:: Task item ::
According to the ballet interview, which ballet was being prepared for the recital in the dancer's graduation year?

:: Reading text ::
_____

That was the first contest, the second one was in Moscow, and there I danced with Andris [Liepa]. I received the Grand Prix, Natalia Viktorovna prepared me for this contest. That was my graduation year, and we were working on Coppelia for the recital. (Recently, I saw the tape--I didn't realize that it had been recorded-- and I was just amazed, Natalia Viktorovna is just incredible. Everything is so clean and polished, I couldn't believe my eyes. It is a pity that she and Golovkina couldn't get along, she survived two heart attacks, and said, "That's it, I can't take it anymore." She left the school, and taught "amateur" children and brought them to some success, when instead she could have been teaching gifted girls, and in four years making them ballerinas.)

So Andris and I danced the leading roles in the graduation performance of Coppelia [Nina won Grand Prix and Andris, the Gold] and afterwards I was accepted into the Bolshoi. This was unbelievable for me, I wasn't from Moscow, I thought I would have to go back to Tbilisi. I am thankful to Golovkina for not preventing me from getting into the Bolshoi; she could have. Natalia Viktorovna said that if I wasn't accepted into the Bolshoi, she still wouldn't let me go back to Tbilisi. But Grigorovich said, "I like that girl," and accepted me into the troupe. He saw me in Varna, and at the second contest. This was 1981.


4. How did the troupe take to you?

_____

:: Recorded information ::

Relaxed surfaces of SrSiF (R-3m)

Miller indices refer to the conventional cell with roughly a = 4.0 Å, c = 25.8 Å. A slab's termination, or an adsorbate's site, needn't be the most stable one. Unless it was free, the lattice is the bulk crystal's, which may come from another functional.

A (10-14) slab (10 F, 10 Si and 10 Sr atoms), relaxed in r2SCAN+rVV10:
30
Lattice="3.9859 0 0 0 9.8038 0 0 0 29.3578" pbc="T T F"
F 0 4.414 7.759
Sr 1.993 5.722 8.207
Si 0 8.412 8.173
Sr 0 2.116 8.883
Si 1.993 9.344 9.058
F 1.993 3.45 9.417
F 1.993 6.04 10.625
Sr 0 7.461 11.299
Si 1.993 0.172 11.378
Sr 1.993 3.887 11.879
Si 0 1.42 11.987
F 0 5.247 12.469
F 0 7.763 13.771
Si 0 1.784 14.393
Sr 1.993 9.105 14.42
Sr 0 5.561 14.938
Si 1.993 3.077 14.964
F 1.993 6.902 15.587
F 1.993 9.418 16.889
Si 1.993 3.442 17.371
Sr 0 0.975 17.479
Si 0 4.689 17.98
Sr 1.993 7.204 18.059
F 0 8.625 18.733
F 0 1.412 19.941
Si 0 5.321 20.3
Sr 1.993 2.745 20.474
Si 1.993 6.253 21.184
Sr 0 8.943 21.151
F 1.993 0.448 21.598

A (0001) slab (4 F, 4 Si and 4 Sr atoms), relaxed in r2SCAN+rVV10:
12
Lattice="3.9859 0 0 -1.9929 3.4519 0 0 0 31.1142" pbc="T T F"
F 0 0 7.714
Sr 0 2.301 8.597
Si 1.993 1.151 10.8
Si 0 0 11.66
Sr 0 2.301 13.851
F 1.993 1.151 14.758
F 0 2.301 16.356
Sr 1.993 1.151 17.263
Si 0 0 19.454
Si 0 2.301 20.314
Sr 1.993 1.151 22.517
F 0 0 23.401

A (10-17) slab (10 F, 10 Si and 10 Sr atoms), relaxed in r2SCAN+rVV10:
30
Lattice="3.9859 0 0 -1.9929 11.8239 0 0 0 26.5542" pbc="T T F"
F 1.993 2.931 7.867
Sr 0 1.554 7.972
Si 1.993 10.093 7.953
F 1.993 6.249 8.447
Sr 0 7.571 8.648
Si 0 11.056 8.771
Sr 1.993 4.282 9.966
F 0 5.675 10.314
Si 1.993 0.544 10.752
Si 0 1.91 11.022
F 0 8.389 10.968
Sr 1.993 9.913 11.297
Sr 0 6.576 12.641
F 1.993 8.052 12.95
Si 0 2.839 13.255
Si 1.993 4.215 13.299
F 1.993 10.826 13.604
Sr 1.993 0.478 13.913
Sr 1.993 8.965 15.258
Si 1.993 5.144 15.532
F 0 10.489 15.587
Si 0 6.51 15.802
F 1.993 1.379 16.24
Sr 0 2.772 16.588
Si 0 7.822 17.783
Sr 0 11.307 17.907
F 0 0.805 18.107
Sr 1.993 5.5 18.582
Si 1.993 8.785 18.601
F 0 4.123 18.687

A (01-12) slab (10 F, 10 Si and 10 Sr atoms), relaxed in r2SCAN+rVV10:
30
Lattice="3.9859 0 0 0 8.957 0 0 0 30.7325" pbc="T T F"
Sr 0 2.441 7.855
Si 1.993 8.753 8.1
F 0 4.821 8.272
F 1.993 3.124 9.017
Sr 1.993 5.661 9.425
Si 0 8.659 9.41
Sr 1.993 1.656 11.084
Si 0 7.413 11.422
F 1.993 4.15 11.553
F 0 2.243 12.35
Si 1.993 7.903 12.743
Sr 0 4.677 12.944
Sr 0 0.768 14.406
Si 1.993 6.468 14.705
F 0 3.19 14.964
F 1.993 1.333 15.768
Si 0 7.011 16.028
Sr 1.993 3.755 16.326
Sr 1.993 8.802 17.788
Si 0 5.577 17.989
F 1.993 2.28 18.382
F 0 0.373 19.18
Si 1.993 6.067 19.311
Sr 0 2.867 19.649
Si 1.993 4.821 21.323
Sr 0 7.818 21.307
F 0 1.398 21.715
F 1.993 8.658 22.461
Si 0 4.726 22.633
Sr 1.993 2.082 22.877

A (21-34) slab (16 F, 16 Si and 16 Sr atoms), relaxed in r2SCAN+rVV10:
48
Lattice="8.957 0 0 1.7737 10.3954 0 0 0 25.0951" pbc="T T F"
F 6.652 9.556 7.646
Si 9.399 4.535 7.836
Sr 7.326 7.25 7.961
Si 9.233 2.224 8.23
Sr 4.144 9.858 8.167
F 4.959 7.605 8.44
Sr 6.339 0.538 9.031
F 5.59 2.82 9.111
Si 10.121 8.251 9.115
Sr 3.211 3.238 9.481
F 3.782 0.801 9.62
Si 1.236 5.913 9.554
F 6.713 6.495 10.196
Sr 7.236 4.077 10.408
Si 0.259 1.512 10.487
Sr 4.222 6.927 10.661
Si 2.338 9.523 10.761
F 4.753 4.572 10.991
F 7.602 10.235 11.418
Si 1.129 5.152 11.785
Sr 8.2 7.799 11.771
Sr 3.403 0.173 12.018
Si 1.545 2.767 12.076
F 5.745 8.16 12.3
F 6.76 3.461 12.795
Si 2.003 8.854 13.02
Sr 7.327 1.053 13.077
Sr 4.304 3.822 13.325
Si 2.419 6.469 13.31
F 4.903 1.386 13.677
F 7.751 7.05 14.104
Si 1.21 2.098 14.334
Sr 8.282 4.694 14.434
Si 3.289 10.109 14.608
Sr 5.268 7.544 14.687
F 5.792 5.126 14.899
F 6.949 0.425 15.475
Si 2.311 5.708 15.541
Sr 9.293 8.383 15.614
Si 2.384 3.37 15.98
F 6.914 8.801 15.984
Sr 4.391 0.687 16.064
F 7.546 4.017 16.655
Sr 8.361 1.763 16.928
Si 3.272 9.397 16.865
Sr 5.178 4.371 17.134
Si 3.105 7.087 17.259
F 5.852 2.065 17.449

A (12-32) slab (16 F, 16 Si and 16 Sr atoms), relaxed in r2SCAN+rVV10:
48
Lattice="9.8038 0 0 -4.9422 9.3582 0 0 0 25.2608" pbc="T T F"
Sr 7.586 1.388 7.736
Si 0.887 2.095 7.864
F 5.33 2.318 7.85
Si 1.965 4.092 8.312
F 7.568 3.642 8.394
Sr 5.368 4.7 8.457
Sr 1.057 7.124 9.025
Si 4.419 7.86 8.987
F -1.085 8.257 9.247
F 6.265 0.236 9.409
Sr 3.845 1.305 9.492
Si 0.387 0.649 9.643
Sr -0.702 3.799 10.297
Si 2.939 4.369 10.467
F 6.791 4.968 10.526
F -0.346 6.149 10.803
Si 3.496 6.705 10.909
Sr -2.63 7.352 10.913
Sr 7.499 0.335 11.608
Si 1.394 0.986 11.747
F 5.202 1.457 11.727
F 7.781 2.732 12.126
Si 1.801 3.316 12.299
Sr 5.523 3.872 12.332
Sr 0.959 6.342 12.929
Si 4.681 6.899 12.962
F -1.298 7.482 13.135
F 1.28 8.757 13.534
Si -4.716 9.228 13.514
Sr 3.925 0.521 13.652
Sr -0.692 2.863 14.348
Si 2.986 3.509 14.352
F 6.828 4.065 14.458
F -0.309 5.246 14.735
Si 3.544 5.845 14.794
Sr -2.62 6.415 14.963
Si 1.233 0.206 15.618
Sr 2.637 8.909 15.769
F 5.159 0.62 15.852
F 7.567 1.957 16.014
Sr 5.425 3.09 16.235
Si 2.063 2.354 16.274
Sr 1.114 5.514 16.804
Si 4.517 6.122 16.949
F -1.086 6.572 16.867
F 1.152 7.896 17.411
Si -4.209 8.119 17.397
Sr -1.104 8.826 17.525

A (10-10) slab (18 F, 18 Si and 18 Sr atoms), relaxed in r2SCAN+rVV10:
54
Lattice="3.9859 0 0 0 25.969 0 0 0 25.7557" pbc="T T F"
Si 0 17.428 7.511
F 0 5.115 7.761
Sr 0 2.697 7.969
Si 1.993 0.207 8.79
F 1.993 13.499 8.836
Si 1.993 17.391 8.8
Sr 1.993 6.107 8.906
F 1.993 3.623 8.987
Sr 1.993 11.087 9.049
Sr 0 14.615 9.704
Sr 0 19.814 9.921
F 0 22.293 9.901
Si 0 8.402 9.959
F 0 12.023 9.983
Si 0 0.395 10.079
Sr 1.993 23.322 10.749
F 1.993 20.705 10.983
Si 1.993 16.914 11.101
F 1.993 5.179 11.205
Si 1.993 9.035 11.243
Sr 1.993 2.682 11.388
F 0 13.771 12.127
Si 0 17.685 12.241
Si 0 25.593 12.288
Sr 0 6.118 12.396
Sr 0 11.27 12.407
F 0 3.532 12.545
F 1.993 22.437 13.211
Sr 1.993 14.699 13.348
Sr 1.993 19.851 13.36
Si 1.993 0.376 13.467
Si 1.993 8.284 13.515
F 1.993 12.198 13.629
Sr 0 23.287 14.367
Si 0 16.934 14.512
F 0 20.79 14.55
Si 0 9.055 14.654
F 0 5.264 14.773
Sr 0 2.647 15.007
Si 1.993 25.574 15.677
Sr 1.993 6.155 15.835
F 1.993 13.946 15.772
Si 1.993 17.567 15.797
F 1.993 3.675 15.855
Sr 1.993 11.354 16.051
Sr 0 14.882 16.706
Sr 0 19.862 16.849
F 0 22.346 16.769
F 0 12.47 16.92
Si 0 8.578 16.956
Si 0 25.762 16.966
Sr 1.993 23.272 17.786
F 1.993 20.854 17.995
Si 1.993 8.541 18.245

A (01-15) slab (10 F, 10 Si and 10 Sr atoms), relaxed in r2SCAN+rVV10:
30
Lattice="3.9859 0 0 1.9929 10.3938 0 0 0 29.8478" pbc="T T F"
F 3.986 3.441 8.398
Si 1.993 7.948 8.678
Sr 1.993 4.572 9.1
Sr 1.993 0.214 9.233
Si 3.986 7.447 9.89
F 1.993 2.4 10.433
F 3.986 0.439 10.598
Si 3.986 5.672 11.467
Sr 3.986 2.546 11.929
Sr 1.993 8.714 12.092
Si 1.993 5.669 12.859
F 3.986 0.48 13.356
F 3.986 8.866 13.514
Si 1.993 3.661 14.21
Sr 1.993 0.57 14.842
Sr 3.986 6.843 15.005
Si 3.986 3.751 15.637
F 3.986 8.941 16.333
F 1.993 6.933 16.492
Si 3.986 1.744 16.989
Sr 1.993 9.092 17.756
Sr 1.993 4.867 17.919
Si 1.993 1.741 18.381
F 1.993 6.973 19.25
F 3.986 5.013 19.414
Si 3.986 10.36 19.958
Sr 3.986 7.199 20.615
Sr 3.986 2.84 20.748
Si 1.993 9.859 21.17
F 1.993 3.971 21.45

A (12-38) slab (18 F, 18 Si and 18 Sr atoms), relaxed in r2SCAN+rVV10:
54
Lattice="9.8038 0 0 -3.2411 10.0353 0 0 0 26.7603" pbc="T T F"
Sr 2.335 0.617 7.887
F 0.444 8.782 8.404
Si 8.96 1.328 8.462
F 4.49 1.391 8.581
Si 6.318 9.169 8.887
Sr 0.644 4.112 9.061
Sr 2.781 9.675 9.284
Si 7.215 4.746 9.478
F 2.118 2.245 9.632
F 2.8 4.86 9.77
Si 7.861 2.569 10.127
Sr -0.908 7.589 10.077
Sr 4.402 3.108 10.343
Si 5.25 8.035 10.652
F 0.446 5.694 10.899
F 1.399 8.397 10.935
Si 6.368 5.993 11.317
Sr 0.695 0.973 11.418
Sr 2.7 6.405 11.666
Si 6.787 1.385 11.867
F -1.17 9.042 12.038
F 2.971 1.759 12.181
Sr -0.963 4.465 12.637
Si 4.8 9.451 12.584
Sr 1.027 9.835 12.935
Si 5.142 4.826 13.006
F 0.381 2.513 13.286
F 1.32 5.161 13.474
Si 6.363 2.848 13.754
Sr 7.237 7.874 13.825
Sr 2.664 3.208 14.124
Si 3.463 8.258 14.176
F -1.27 5.915 14.579
F -0.37 8.667 14.722
Si 4.718 6.289 14.894
Sr 8.805 1.268 15.095
Sr 1.006 6.7 15.342
Si 5.137 1.681 15.443
F -2.939 9.312 15.826
F 1.255 1.98 15.861
Si 3.014 9.673 16.108
Sr 7.103 4.566 16.417
Si 3.644 5.105 16.633
Sr 2.61 0.085 16.683
F 8.705 2.813 16.99
F -0.417 5.429 17.129
Si 4.29 2.928 17.282
Sr 5.483 8.034 17.476
Sr 1.058 3.562 17.699
Si 1.946 8.54 17.873
F 7.015 6.283 18.179
Si 2.546 6.346 18.299
F -1.984 8.927 18.356
Sr -0.634 7.057 18.873

A (11-20) slab (12 F, 12 Si and 12 Sr atoms), relaxed in r2SCAN+rVV10:
36
Lattice="6.9038 0 0 2.3013 8.6563 0 0 0 25.3647" pbc="T T F"
Si 4.618 0.09 7.642
Sr 7.051 2.535 7.649
Sr 2.154 6.121 7.649
Si 4.587 8.567 7.642
F 2.29 3.658 7.698
F 6.915 4.999 7.698
Sr 3.476 2.587 9.548
Sr 5.729 6.069 9.548
F 5.78 3.434 9.587
F 3.425 5.222 9.587
Si 1.188 0.265 9.718
Si 8.017 8.391 9.718
F 2.334 3.511 11.614
F 6.871 5.146 11.614
Si 4.602 0.416 11.714
Sr 6.901 2.625 11.671
Sr 2.304 6.031 11.671
Si 4.603 8.24 11.714
Si 1.15 0.416 13.651
Sr 3.449 2.625 13.694
Sr 5.756 6.031 13.694
Si 8.055 8.24 13.651
F 5.786 3.511 13.751
F 3.419 5.146 13.751
Si 4.64 0.265 15.646
Si 4.566 8.391 15.646
Sr 6.928 2.587 15.816
F 2.328 3.434 15.778
F 6.877 5.222 15.778
Sr 2.277 6.069 15.816
Si 1.166 0.09 17.723
Sr 3.599 2.535 17.716
F 5.742 3.658 17.666
F 3.463 4.999 17.666
Sr 5.606 6.121 17.716
Si 8.039 8.567 17.723

A (31-42) slab (22 F, 22 Si and 22 Sr atoms), relaxed in r2SCAN+rVV10:
66
Lattice="8.957 0 0 -3.5475 13.9266 0 0 0 25.702" pbc="T T F"
F 4.939 1.215 7.632
Si -1.873 8.095 7.644
Sr 2.543 0.428 7.951
Sr 2.911 13.354 8.302
Si -1.356 5.95 8.386
Si 5.91 11.804 8.649
F 0.575 12.738 8.563
F 3.844 4.909 8.677
Sr 1.467 4.355 8.874
Sr 5.505 3.191 9.002
F 2.996 2.36 9.279
Si -2.28 9.69 9.339
Si 8.415 1.583 9.52
F 3.007 8.734 9.728
Sr 4.581 6.905 9.897
Sr 0.647 8.13 9.871
F 2.076 6.192 10.314
Si -3.06 13.471 10.303
F 2.371 12.544 10.527
Si 7.434 5.347 10.667
Sr -0.185 11.903 10.728
Sr 3.763 10.591 11.079
Si -0.232 3.337 11.206
F 4.934 2.464 11.345
F 1.243 10.059 11.368
Si 6.532 9.057 11.617
Sr 2.511 1.822 11.706
Sr 6.437 0.556 12.016
Si -1.074 7.118 12.248
F 0.427 13.796 12.237
F 4.056 6.219 12.351
Si 5.671 12.864 12.568
Sr 1.658 5.524 12.687
Sr 5.525 4.292 13.015
Si -2.035 10.878 13.134
F 3.127 3.596 13.351
Si 8.257 2.698 13.454
F 3.208 9.946 13.465
Sr 0.746 9.259 13.686
Sr 4.672 7.993 13.996
Si 0.651 0.758 14.085
F 2.393 13.683 14.334
F 2.25 7.351 14.357
Si -1.541 6.478 14.496
Sr -0.128 13.151 14.623
Si -0.25 4.468 15.035
Sr 3.821 11.838 14.974
F 1.265 11.198 15.175
F 5.107 3.624 15.388
Si -2.261 10.271 15.399
Sr 6.536 1.685 15.831
Sr 2.603 2.91 15.805
F 4.176 1.081 15.974
Si -1.232 8.232 16.182
Si 0.506 0.126 16.363
F 4.187 7.455 16.423
Sr 1.678 6.624 16.7
Sr 5.716 5.46 16.828
F 3.339 4.906 17.024
F 3.061 11.004 17.139
Si -2.274 11.938 17.053
Si -0.418 3.865 17.316
Sr 0.725 10.388 17.4
Sr 4.641 9.388 17.751
Si 0.099 1.721 18.057
F 2.245 8.6 18.07

A (11-23) slab (12 F, 12 Si and 12 Sr atoms), relaxed in r2SCAN+rVV10:
36
Lattice="6.9038 0 0 -1.1506 8.8828 0 0 0 26.6942" pbc="T T F"
Sr 2.398 6.401 7.997
F 3.971 4.616 8.396
Si 0.022 8.577 8.484
Si 4.57 8.691 8.49
Sr 3.422 2.186 8.967
F 1.244 4.651 9.22
Sr 5.855 5.469 9.837
F 4.898 3.183 10.527
Si 1.086 7.962 10.482
Si 3.479 8.164 10.522
Sr -0.059 1.725 10.998
F 2.255 2.55 11.083
Sr 2.293 4.971 11.615
F 0.058 4.189 11.734
Si 4.61 7.113 12.318
Si -0.03 7.978 12.549
Sr 3.479 1.308 12.899
F 5.806 2.025 13.237
F 3.399 3.728 13.458
Sr 5.726 4.445 13.796
Si 1.18 6.657 14.146
Si 3.444 7.523 14.376
F 2.243 1.563 14.96
Sr 0.008 0.781 15.08
F 0.046 3.203 15.611
Sr 2.36 4.028 15.696
F 4.307 2.57 16.167
Si 4.575 6.471 16.172
Si 0.065 6.673 16.212
Sr 3.35 0.284 16.857
F 1.058 1.101 17.474
Sr 5.783 3.567 17.727
Si 3.485 5.945 18.204
Si 1.129 6.059 18.21
F 5.234 1.137 18.298
Sr 5.656 8.234 18.698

_____

:: The completed task ::
Coppelia